As before, such conflicts and tensions can lead to armed conflicts. Throughout the country, there are many potential conflicts zones. This struggles all is, of course, linked to political and administrative problems precisely; bad governance, unstable governments, corruption and human rights abuses.
Philosophers and social scientists, with widely divergent philosophical ideas, use the terms “social reason (public reason) and social justification (public justification)” to describe a broad framework for a discussion in which everyone in a community can participate. Supporters of the idea of social justification, consider democratic politics not so much as a power struggle settled by-elections, but rather as a kind of public conversation on issues of common concern, with a process for reaching a preliminary decision on these issues when it is time for action.
When we participate in this conversation, we try to justify our ideas to others while acknowledging the reality of political pluralism. We need to show that we live in a community with diverse political views.
We have to put forward reasons to address for all, not just as a member of our group. Otherwise, there can be no social conversation that encompasses all of the society, and we implicitly divide society into separate communities (as it is the case now). That do not try to convince each other, which is a recipe for increasing antagonism and mutual hostility between independent groups, in our case divided by clans.
There are several examples in our history of such a destructive policy introduced into our societies without public consent and of the harmful conflicts that it gives rise to, past and present. On of this destructive system is, in my opinion, federalism.

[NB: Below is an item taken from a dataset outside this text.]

Calculated properties

[r²SCAN] Si on the Ti site at the (131) twin boundary in C54 TiSi2, one antisite atom per 0.73 nm², with a the shortest axis and c the longest (remark: not checked against measurements): segregation energy at the most stable site, relative to a substitutional site in bulk TiSi2 (negative = favorable segregation) = -1.22 eV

Q: What does HSE06 with spin–orbit coupling give for the AlAsP (P fraction 0.0625)/Ge heterojunction (substrate: GaAs(110)) (remark: this method failed a lab check: barrier for electrons)?
A: The E_c(Ge) - E_c(AlAs0.9375P0.0625) is 0.019 eV.

Q: What does r2SCAN+rVV10 give for a TiSi2(111) (Fddd)/tetragonal AlGaAs2(100) [zincblende (110)] stack?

A federal system as bushed on Somalia by neighbouring states of Ethiopia, Kenya and Djibouti and financed by European Union and the United Nations will increase the antagonism and conflicts between clans and will keep Somalia weak and divided. Somalis share everything; culture, language and religion, if this were not enough to keep them together, how’s federalism can find a stronger bond to hold individual members states together? As we know in the federalism system, the federal governments and member states share concurrent powers in several areas and require responsibilities ruled by a complex system of checks and balances.
We’re already witnessing conflicts between federal governments and member states as a result of this complex and ambiguous system. It is my humble opinion that this system if it continued, will result end the idea of a common Somali state. Therefore, what we need is a centrally led democratic system which also gives regions more autonomy.
One of the merits of a democratic governmental system is that it provides a peaceful way to resolve disputes between people with fundamentally different ideas. But in an unambiguous democratic order, there are divergent models of how such a solution should take place. One of the ways is to consider democratic politics just as a method of deciding who will exercise power.
However, the federal system imposed by foreign powers is not a model of democracy that can bring Somali populations to close together.
“The great social contract theorists – Hobbes, Locke, Rousseau and Kant – all held that for a political order to be legitimate it had to be agreed upon by or justified for each person“. Public Justification, Stanford Encyclopaedia of Philosophy. First published Tue Feb 27, 1996; substantive revision Thu Mar 1, 2018
Let us then find ourselves a democratic system that is appropriate to Somalia’s needs rather than accepting the implanted policy from forces that has not Somalia’s interest in their mind. We have been there; let us not fall twice on the same deception.